French President Francois Hollande has announced that he will not seek re-election next year in the 2017 polls. Hollande’s decision came after his historically low approval ratings after a troubled five years in power.
“I have decided that I will not be a candidate… In the months to come, my only duty will be to continue to lead my country,” Hollande announced in a televised statement from Elysee Palace.
A new poll on Wednesday predicted he would win just 7.0 percent of votes in the first round of next year’s election in April — strengthening critics in the Socialist party who view him as a lame duck.

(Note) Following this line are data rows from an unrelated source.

## Hf4N3 [R3m], neutral Hf vacancy (site 1 of 4), 28-atom cell, Hf-rich
r2SCAN results
remark: doubtful: it includes the strain energy of another functional's geometry
formation energy: 2.94 eV

## cubic perovskite BaSnO$_{3}$, V$_{\mathrm{Ba}}^{×}$ center, 40-atom supercell, referenced to the pure elements
PBE+D3(BJ) results
remark: doubtful: it includes the strain energy of another functional's geometry
formation energy: 9.69 eV

## Si4GeC3 [P-43m], neutral Ge vacancy, 32-atom cell, from the pure elements
PET-OMAD-S (machine-learned potential) results
formation energy: 0.90 eV

## Ti$_{4}$AlC$_{2}$As [P$\bar{6}$m2], V$_{\mathrm{Al}}^{×}$ center, 32-atom supercell, referenced to the pure elements
SevenNet-0 (machine-learned potential) results
formation energy: 2.20 eV

## LaLuO3 [P-3m1], neutral O vacancy (12-fold site), 30-atom cell, from the pure elements
r2SCAN results
remark: doubtful: it includes the strain energy of another functional's geometry
formation energy: 6.77 eV

## wurtzite AlN [P63mc], neutral N vacancy, 36-atom cell, N-rich
PET-OMat-S+D3(BJ) (machine-learned potential) results
formation energy: 4.78 eV

## LiGaAsI [R3m], Ga$_{\mathrm{i}}^{×}$ center, 28-atom supercell, referenced to the pure elements
PBE results
formation energy: 1.66 eV

## ordered Mg$_{0.5}$Zn$_{0.5}$Ga$_{2}$O$_{4}$ [F$\bar{4}$3m], Zn$_{\mathrm{Ga}}^{×}$ center, 28-atom supercell, referenced to the pure elements
PBEsol results
formation energy: 3.01 eV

Calculated properties

Within PBEsol, CaTiO3 in the perovskite structure with 1 vacant Ca site and 1 vacant O site for every 8 formula units (most stable configuration found, fully relaxed cell) (remark: not checked against measurements) is found to have an energy relative to 0.875 perovskite CaTiO3 + 0.125 rutile TiO2 of 260.7 meV per formula unit.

First-principles data

r²SCAN+D3(BJ) run on In5Bi2Te (indium bismuth telluride) (space group Fmm2, orthorhombic) finished: DOS within ~0.4 eV of E_F = 0.411 states/eV per atom
AM05 run on Hf-Ga-Al compound Hf2Ga2Al (space group Fdd2, orthorhombic) finished: DOS within ~0.4 eV of E_F = 0.492 states/eV per atom
HSE06 run on Hf3GaN (hafnium gallium nitride) (space group Cmcm, orthorhombic), neutral nitrogen self-interstitial (N(i)), supercell of 30 atoms finished: DOS within ~0.4 eV of E_F = 0.347 states/eV per atom
PBEsol run on Mo-Al compound MoAl5 (space group R-3c, rhombohedral), silver atom occupying a molybdenum lattice site (AgMo), 12.5% Ag-doped finished: DOS within ~0.4 eV of E_F = 0.318 states/eV per atom
r²SCAN+SOC run on Ti-Pt-In compound Ti12PtIn3 (space group P4/mmm, tetragonal), neutral titanium vacancy (VTi) (site 4 of 5), supercell of 32 atoms finished: DOS within ~0.4 eV of E_F = 1.303 states/eV per atom
PBEsol run on Sr-Mg-In compound Sr2Mg5In3 (space group P-4m2, tetragonal) (remark: doubtful) finished: DOS within ~0.4 eV of E_F = 0.508 states/eV per atom
PBEsol run on Ni6In2SnSb (space group Pmm2) finished: DOS within ~0.4 eV of E_F = 0.614 states/eV per atom
HSE06 run on HfTiSi (hafnium titanium silicide) (space group Pnma, orthorhombic), neutral titanium self-interstitial (Ti(i)), supercell of 24 atoms finished: DOS within ~0.4 eV of E_F = 0.573 states/eV per atom
PBEsol run on La3Ga4Cl (lanthanum gallium chloride) (space group I4/mcm, tetragonal), aluminum atom occupying a gallium lattice site (AlGa), 1 in every 16 substituted finished: DOS within ~0.4 eV of E_F = 0.418 states/eV per atom
HSE06 run on Ir-Ni compound IrNi2 (space group I4/mmm, tetragonal), platinum atom occupying an iridium lattice site (PtIr), 11.1% Pt-doped finished: DOS within ~0.4 eV of E_F = 0.904 states/eV per atom
r²SCAN run on CaZn4Ge3 (calcium zinc germanide) (space group P4/mmm, tetragonal), neutral oxygen at an interstitial site (O(i)), supercell of 32 atoms (remark: doubtful) finished: DOS within ~0.4 eV of E_F = 0.185 states/eV per atom
r²SCAN run on Ge3Si5C6 (space group P1, triclinic), nitrogen atom occupying a carbon lattice site (NC) (site 6 of 6), 1 in every 12 substituted finished: DOS within ~0.4 eV of E_F = 0.086 states/eV per atom
LDA run on Fe2CoSnN (space group P4/mmm), neutral Co-on-Sn antisite, 30-atom cell finished: DOS within ~0.4 eV of E_F = 0.939 states/eV per atom, DOS spin polarization near E_F = -20.46 %, net spin magnetization integrated over the cell = 24.18 μB, maximum site-projected spin moment = 1.857 μB
optB88-vdW run on Hf7C3 (space group R-3m) finished: DOS within ~0.4 eV of E_F = 0.615 states/eV per atom
HSE06 run on Ti-Ga compound Ti3Ga (space group Pm-3n, cubic), neutral gallium on the titanium site (GaTi), supercell of 32 atoms finished: DOS within ~0.4 eV of E_F = 0.846 states/eV per atom
LDA run on L21 MnCo2Ge finished: DOS within ~0.4 eV of E_F = 0.536 states/eV per atom, DOS spin polarization near E_F = 23.38 %, maximum site-projected spin moment = 2.879 μB [expt.: ordered moment = 3.25 μB (for Mn, XMCD)]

Hollande’s popularity had hit rock bottom after a term in office marked by U-turns on major policies, terror attacks, high unemployment and embarrassing revelations about his private life.
Voter surveys currently tip rightwing Republicans party candidate Francois Fillon to win the election, with the far-right National Front candidate Marine Le Pen seen as his closest challenger.
Hollande’s withdrawal leads the field open for France’s divided ruling Socialist party which began accepting candidates today for a party primary race due on January 22 and 29.
Hollande, who has some of the lowest approval ratings for a French president since World War II, came to power after defeating rightwing president Nicolas Sarkozy in 2012.
He took office promising to be “Mr Normal” after what were seen as the excesses of the years under Sarkozy, who married supermodel Carla Bruni and was often pictured with millionaire friends.
But his presidency has been anything but normal.
France has faced three major Islamist-inspired terror attacks since January 2015 — firstly against the Charlie Hebdo magazine, then in Paris in November and in Nice in July.
On economics, Hollande started with a leftist programme that included a wealth super-tax of 75 percent on top-earners but he shifted course mid-way through his term to embrace pro-business reforms.